I don't see how AST reflection is needed for generating correct D code from an SQL expression. Dmitry did exactly that with ctRegex. Please illuminate.

Andrei

November 12, 2013
Am 12.11.2013 17:39, schrieb Andrei Alexandrescu:
> Maybe the problem needs to be reformulated for D. I think an SQL mixin
> that either stays unchanged (for DB engines) or translates to a D
> expression (for native D data types) would be doable, nontrivial,
> interesting, and instantly usable for people who already know SQL
> without any extra learning.

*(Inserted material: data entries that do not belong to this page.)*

First-principles data

| Formula | Space group | Case | Theory | Remark | Result | experiment |
|---|---|---|---|---|---|---|
| Ga4InAs5 | I-4m2, no. 119 | - | HSE06 | - | density ρ 5.317 g/cm³; average nearest-neighbor distance 2.484 Å; length of lattice vector a 4.072 Å; unit-cell parameter c 28.94 Å; avg. NN distance at the In site (4 neighbors) 2.606 Å | - |
| Heusler LiAg2In | - | - | r²SCAN | - | density ρ 7.893 g/cm³; average nearest-neighbor distance 2.846 Å; length of lattice vector a 6.573 Å; avg. NN distance at the Li site (8 neighbors) 2.846 Å | a = 6.57 Å (290 K, X-ray powder diffraction) |
| Mg3ZnSe2Te2 | Amm2, no. 38 | - | r²SCAN | - | density ρ 3.978 g/cm³; average nearest-neighbor distance 2.588 Å; length of lattice vector a 4.322 Å; unit-cell parameter b 8.708 Å; unit-cell parameter c 12.23 Å; avg. NN distance at the Mg site (4 neighbors) 2.676 Å | - |
| TaNb3Mo3Pt | Pmmm, no. 47 | - | r²SCAN | - | density ρ 11.74 g/cm³; average nearest-neighbor distance 2.747 Å; length of lattice vector a 3.258 Å; unit-cell parameter b 4.550 Å; unit-cell parameter c 8.995 Å; average bond length from Nb to its 8 closest atoms 2.780 Å | - |
| TaZrSi | Fmmm, no. 69 | - | r²SCAN | - | density ρ 9.557 g/cm³; average nearest-neighbor distance 2.675 Å; length of lattice vector a 5.181 Å; unit-cell parameter b 8.793 Å; unit-cell parameter c 9.161 Å; avg. NN distance at the Zr site (15 neighbors) 3.102 Å | - |
| SrCaCu4Si4 | Cmmm, no. 65 | - | PBEsol | - | density ρ 5.021 g/cm³; average nearest-neighbor distance 2.535 Å; unit-cell parameter b 9.800 Å; average bond length from Sr to its 16 closest atoms 3.163 Å; average bond length from Ca to its 16 closest atoms 3.154 Å | - |
| AcLaTl2Se3S | Pm, no. 6 | - | HSE06 | - | density ρ 6.574 g/cm³; average nearest-neighbor distance 3.065 Å; length of lattice vector a 7.716 Å; unit-cell parameter b 4.450 Å; unit-cell parameter c 8.080 Å; conventional unit cell angle β 108.2 degrees | - |
| TiSi3O8 | Cmmm, no. 65 | - | r²SCAN | - | density ρ 4.262 g/cm³; average nearest-neighbor distance 1.790 Å; length of lattice vector a 6.011 Å; unit-cell parameter b 6.116 Å; unit-cell parameter c 5.514 Å; avg. NN distance at the Ti site (6 neighbors) 1.923 Å | - |
| Ga4NP2Sb | P-4m2, no. 115 | - | r²SCAN | - | density ρ 5.082 g/cm³; average nearest-neighbor distance 2.285 Å; length of lattice vector a 3.827 Å; unit-cell parameter c 10.63 Å; avg. NN distance at the Ga site (4 neighbors) 2.341 Å | - |
| Ca3Sn | Pm-3m | - | r²SCAN | - | density ρ 3.175 g/cm³; average nearest-neighbor distance 3.535 Å; length of lattice vector a 5.000 Å; avg. NN distance at the Sn site (12 neighbors) 3.535 Å | - |
| BaSrPb2Sb2O | Imm2, no. 44 | - | HSE06 | - | density ρ 6.969 g/cm³; average nearest-neighbor distance 2.797 Å; length of lattice vector a 4.842 Å; unit-cell parameter b 5.080 Å; unit-cell parameter c 17.41 Å; avg. NN distance (Sr) 2.464 Å | - |
| CoPtNi2N | P4/mmm, no. 123 | - | PBEsol | not the ground state | density ρ 12.14 g/cm³; average nearest-neighbor distance 2.020 Å; length of lattice vector a 3.789 Å; unit-cell parameter c 3.673 Å; avg. NN distance at the Co site (2 neighbors) 1.836 Å | - |
| half-Heusler ScPdSb | - | +1.5% biaxial strain in the (001) plane | r²SCAN | - | density ρ 6.986 g/cm³; average nearest-neighbor distance 2.763 Å; shortest Sc–neighbor distance in the first coordination shell 2.763 Å; longest center-to-vertex distance in the Sc coordination polyhedron 2.763 Å; out-of-plane strain normal to (001) -1.466 % | - |
| Ba2SrNa | Pmmm, no. 47 | - | PBEsol | - | density ρ 3.084 g/cm³; average nearest-neighbor distance 4.060 Å; length of lattice vector a 4.707 Å; unit-cell parameter b 6.616 Å; unit-cell parameter c 6.660 Å; avg. NN distance at the Na site (8 neighbors) 4.069 Å | - |
| Sc3MoSn2N2 | P3m1, no. 156 | - | r²SCAN | - | density ρ 6.357 g/cm³; average nearest-neighbor distance 2.394 Å; length of lattice vector a 3.261 Å; unit-cell parameter c 14.07 Å; avg. NN distance at the Mo site (3 neighbors) 2.177 Å | - |
| TiWCu2Ge4 | P4mm | - | r²SCAN | - | density ρ 9.227 g/cm³; average nearest-neighbor distance 2.541 Å; length of lattice vector a 3.642 Å; unit-cell parameter c 8.810 Å; avg. NN distance at the W site (12 neighbors) 2.819 Å | - |
| Li4Ge4As3P | R3m, no. 160 | - | r²SCAN | - | density ρ 3.974 g/cm³; average nearest-neighbor distance 2.560 Å; length of lattice vector a 7.398 Å; unit-cell parameter c 15.18 Å; average bond length from P to its 6 closest atoms 2.593 Å; average bond length from As to its 6 closest atoms 2.646 Å | - |
| W2CuPt | Pmmm | - | r²SCAN | - | density ρ 17.86 g/cm³; average nearest-neighbor distance 2.608 Å; length of lattice vector a 2.675 Å; unit-cell parameter b 4.075 Å; unit-cell parameter c 5.343 Å; avg. NN distance at the Cu site (12 neighbors) 2.724 Å | - |
| AuSn | I4/mmm, no. 139 | - | r²SCAN | - | density ρ 11.37 g/cm³; average nearest-neighbor distance 2.842 Å; length of lattice vector a 4.027 Å; unit-cell parameter c 5.685 Å; avg. NN distance at the Sn site (10 neighbors) 3.317 Å | AuSn (NiAs type, P63/mmc): density = 11.6 g/cm³ |
| KNa2SbS2Se2 | Fmm2, no. 42 | - | r²SCAN | - | density ρ 3.267 g/cm³; average nearest-neighbor distance 2.611 Å; length of lattice vector a 9.709 Å; unit-cell parameter b 10.92 Å; unit-cell parameter c 8.222 Å; average bond length from Na to its 6 closest atoms 3.092 Å | - |
| Zr2TaRu6Zn3 | Cmmm, no. 65 | - | r²SCAN | - | density ρ 10.72 g/cm³; average nearest-neighbor distance 2.649 Å; length of lattice vector a 4.498 Å; unit-cell parameter b 13.52 Å; unit-cell parameter c 5.940 Å; first-shell ⟨d⟩ at the Zn site 2.803 Å | - |
| Zn4SnS3Se2 | Imm2, no. 44 | - | PBEsol | - | density ρ 5.793 g/cm³; average nearest-neighbor distance 2.565 Å; length of lattice vector a 3.714 Å; unit-cell parameter b 5.266 Å; unit-cell parameter c 18.59 Å; avg. NN distance at the Zn site (6 neighbors) 2.610 Å | - |
| BaAlAuGa2 | Imm2 | - | r²SCAN | - | density ρ 7.362 g/cm³; average nearest-neighbor distance 2.790 Å; length of lattice vector a 4.448 Å; unit-cell parameter b 4.517 Å; unit-cell parameter c 11.24 Å; avg. NN distance at the Al site (4 neighbors) 2.666 Å | - |
| InY4Zn2Al | R-3m, no. 166 | - | r²SCAN | - | density ρ 5.451 g/cm³; average nearest-neighbor distance 3.082 Å; length of lattice vector a 5.132 Å; unit-cell parameter c 25.17 Å; avg. NN distance at the In site (14 neighbors) 3.376 Å | - |
| Ti4SnC2Se | P-6m2, no. 187 | - | r²SCAN | - | density ρ 6.046 g/cm³; average nearest-neighbor distance 2.311 Å; length of lattice vector a 3.215 Å; unit-cell parameter c 12.68 Å; avg. NN distance at the Ti site (3 neighbors) 2.156 Å | - |
| Ca2MgSi3 | R-3m, no. 166 | - | r²SCAN | - | density ρ 2.626 g/cm³; average nearest-neighbor distance 2.856 Å; length of lattice vector a 5.635 Å; unit-cell parameter c 13.02 Å; avg. NN distance at the Si site (6 neighbors) 2.782 Å | - |
| Fr2CsH3 | I4/mmm, no. 139 | - | r²SCAN | - | density ρ 4.765 g/cm³; average nearest-neighbor distance 3.209 Å; length of lattice vector a 4.573 Å; unit-cell parameter c 19.39 Å; avg. NN distance at the Cs site (6 neighbors) 3.218 Å | - |
| CdMg3ZnSTe4 | Cm, no. 8 | - | HSE06 | - | density ρ 4.279 g/cm³; average nearest-neighbor distance 2.619 Å; length of lattice vector a 23.03 Å; unit-cell parameter b 4.430 Å; unit-cell parameter c 6.265 Å; conventional unit cell angle β 105.6 degrees | - |
| SrW2Si2C | P4/mmm, no. 123 | - | r²SCAN | - | density ρ 8.768 g/cm³; average nearest-neighbor distance 2.357 Å; length of lattice vector a 4.207 Å; unit-cell parameter c 5.602 Å; avg. NN distance at the W site (2 neighbors) 2.103 Å | - |
| Cd4Zn2SSe5 | P3m1 | - | r²SCAN | - | density ρ 5.323 g/cm³; average nearest-neighbor distance 2.532 Å; length of lattice vector a 4.183 Å; unit-cell parameter c 20.73 Å; avg. NN distance at the Zn site (4 neighbors) 2.494 Å | - |
| platinum ditelluride | Fd-3m, no. 227 | - | r²SCAN | - | density ρ 8.419 g/cm³; average nearest-neighbor distance 2.693 Å; length of lattice vector a 11.24 Å; avg. NN distance at the Te site (3 neighbors) 2.693 Å | PtTe2 (moncheite, P-3m1): density = 10.16 g/cm³ |
| CaCuC2 | Amm2, no. 38 | - | r²SCAN | - | density ρ 4.054 g/cm³; average nearest-neighbor distance 1.821 Å; length of lattice vector a 3.735 Å; unit-cell parameter b 4.590 Å; unit-cell parameter c 6.098 Å; avg. NN distance at the Cu site (4 neighbors) 2.018 Å | - |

In other words... actually better than Linq.

"actually better than Linq" good statement without knowing it deep

linq allows construction and querieng of non table-like hierarchical data, so its more an object-hierarchy store/retrival system which can "also" work with the lower just-tables-like world of sql results

November 12, 2013
On 11/12/13 8:56 AM, dennis luehring wrote:
> Am 12.11.2013 17:39, schrieb Andrei Alexandrescu:
>> Maybe the problem needs to be reformulated for D. I think an SQL mixin
>> that either stays unchanged (for DB engines) or translates to a D
>> expression (for native D data types) would be doable, nontrivial,
>> interesting, and instantly usable for people who already know SQL
>> without any extra learning. In other words... actually better than Linq.
>
> "actually better than Linq" good statement without knowing it deep
>
> linq allows construction and querieng of non table-like hierarchical
> data, so its more an object-hierarchy store/retrival system which can
> "also" work with the lower just-tables-like world of sql results

Yah, it was an exaggeration. Linq is very powerful.

Andrei


November 12, 2013
On Tuesday, 12 November 2013 at 16:54:19 UTC, Andrei Alexandrescu wrote:
> I don't see how AST reflection is needed for generating correct D code from an SQL expression. Dmitry did exactly that with ctRegex. Please illuminate.

Other way around. Generating arbitrary output (including but not limited to SQL expressions) from D code. As I have already mentioned, it is the very same thing we do now with __traits and UDA's but not limited to only declarations.